# [Problem description]
List the three Artemis II astronauts whom the article on antennas for wayfinding quotes, in the order in which their words appear.

# [Supplied text]
Your Best Antenna For Wayfinding In Climate And Other Disasters
We’re equipped with antennas that can sense the whole picture, find our way within it and enact what is exactly ours to do—our purpose—at full strength. But it takes practice to hone our most reliable antenna and it’s not where you think. Credit: Casiana Malaia
By Ginny Whitelaw
Originally published on Forbes.com on May 1, 2026.
The returning Artemis II astronauts offered up rich examples of what has been called The Overview Effect—seeing the earth from space. “You don’t see borders, you don’t see religious lines, you don’t see political boundaries,” as Christina Koch put it. “All you see is Earth and you see that we are way more alike than we are different.” In Jeremy Hansen’s words: “We live on a fragile planet in the vacuum and the void of space…And our purpose on the planet as humans is to find joy, to find the joy in lifting each other up, by creating solutions together instead of destroying.” Victor Glover spoke to bringing that experience home. “You come back to sea level, and then you have a choice. Are you going to try to live your life a little differently? Are you going to really choose to be a member of this community of Earth?”
The Apollo-era images of the earth from space gave a taste of the Overview Effect to non-astronauts and are often credited as being one of the wake-up calls for the environmental movement. Katharine Wilkinson, bestselling contributor to Drawdown, the All We Can Save anthology and her latest book, Climate Wayfinding, had an earth-bound wake-up call. While attending camp as a high school sophomore, she came upon a ridge in the Pisgah Forest of North Carolina, completely denuded, clear cut to the ground, breaking her heart in layers of tragedy. She wrote three lines in her journal that would shape her adult life into what Time Magazine would later recognize as one the 15 women changing the world around climate: “Want to help the world. Be connected with the Earth. Change the way I live.”
What Wilkinson’s experience and those of many astronauts have in common is seeing through to the truth of our connectedness and letting it change us. This perspective flips leadership from being what’s-in-it-for-me serving of self to being a bigger whole to which this self-in-a-skin is in service. A key role for leaders is to chart a course through wildly uncertain times, amidst converging social, political, technological and climatic crises. For leaders committed to serving or helping this world, this flip is critical for finding our way in alignment with larger forces, life patterns or source wisdom, what we could call the Way of things, worthy of a capital “W”. The science of resonance and the practices of Zen Leadership give insight and practical guidance for such Wayfinding. What we discover is that our physical body is the antenna we can use for sensing and motoring along the Way when we know how to tune it and listen to the right channel. Here’s a hint: it doesn’t start in the head.

# [Dataset content]
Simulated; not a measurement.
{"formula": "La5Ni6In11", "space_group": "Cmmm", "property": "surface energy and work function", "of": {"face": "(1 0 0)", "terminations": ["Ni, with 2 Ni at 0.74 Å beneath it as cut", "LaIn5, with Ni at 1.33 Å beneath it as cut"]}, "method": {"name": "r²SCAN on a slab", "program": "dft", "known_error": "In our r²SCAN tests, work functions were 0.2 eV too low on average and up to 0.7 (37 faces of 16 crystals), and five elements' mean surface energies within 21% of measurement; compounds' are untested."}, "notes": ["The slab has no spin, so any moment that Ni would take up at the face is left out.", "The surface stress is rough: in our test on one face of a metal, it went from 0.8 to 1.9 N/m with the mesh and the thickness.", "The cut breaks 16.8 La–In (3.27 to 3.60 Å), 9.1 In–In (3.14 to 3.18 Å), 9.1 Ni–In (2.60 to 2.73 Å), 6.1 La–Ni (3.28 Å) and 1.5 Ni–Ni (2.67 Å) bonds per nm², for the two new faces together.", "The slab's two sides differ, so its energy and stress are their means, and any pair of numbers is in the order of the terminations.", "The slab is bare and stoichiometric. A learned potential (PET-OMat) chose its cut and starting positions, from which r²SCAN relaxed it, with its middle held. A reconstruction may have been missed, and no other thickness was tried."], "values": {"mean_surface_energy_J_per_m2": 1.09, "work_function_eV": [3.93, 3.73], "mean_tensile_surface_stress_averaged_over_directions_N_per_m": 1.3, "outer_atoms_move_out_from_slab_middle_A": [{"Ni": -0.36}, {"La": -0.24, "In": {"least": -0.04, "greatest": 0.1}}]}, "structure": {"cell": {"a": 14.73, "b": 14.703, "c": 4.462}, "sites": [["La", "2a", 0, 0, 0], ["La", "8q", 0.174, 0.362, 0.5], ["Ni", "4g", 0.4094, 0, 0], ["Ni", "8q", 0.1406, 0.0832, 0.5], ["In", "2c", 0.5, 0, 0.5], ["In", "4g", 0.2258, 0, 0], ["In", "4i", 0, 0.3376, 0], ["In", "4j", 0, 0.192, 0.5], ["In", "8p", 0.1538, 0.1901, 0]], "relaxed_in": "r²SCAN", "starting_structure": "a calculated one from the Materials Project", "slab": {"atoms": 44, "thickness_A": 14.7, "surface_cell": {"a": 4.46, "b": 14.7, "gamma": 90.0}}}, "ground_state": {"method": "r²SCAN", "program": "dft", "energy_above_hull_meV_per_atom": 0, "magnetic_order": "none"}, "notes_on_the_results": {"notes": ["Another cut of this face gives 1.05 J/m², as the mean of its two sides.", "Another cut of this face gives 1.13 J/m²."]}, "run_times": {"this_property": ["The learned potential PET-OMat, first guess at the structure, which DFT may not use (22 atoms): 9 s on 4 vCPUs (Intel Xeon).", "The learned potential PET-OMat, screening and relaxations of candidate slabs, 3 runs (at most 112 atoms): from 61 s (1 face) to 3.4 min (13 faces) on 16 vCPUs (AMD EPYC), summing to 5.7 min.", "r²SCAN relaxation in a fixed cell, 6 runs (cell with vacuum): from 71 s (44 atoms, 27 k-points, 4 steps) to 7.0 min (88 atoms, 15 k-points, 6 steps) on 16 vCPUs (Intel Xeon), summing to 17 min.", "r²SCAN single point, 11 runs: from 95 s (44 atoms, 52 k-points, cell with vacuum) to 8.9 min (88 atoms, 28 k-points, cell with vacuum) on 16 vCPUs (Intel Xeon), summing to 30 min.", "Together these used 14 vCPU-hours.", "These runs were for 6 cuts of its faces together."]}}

# [Result below]
1. Christina Koch
2. Jeremy Hansen
3. Victor Glover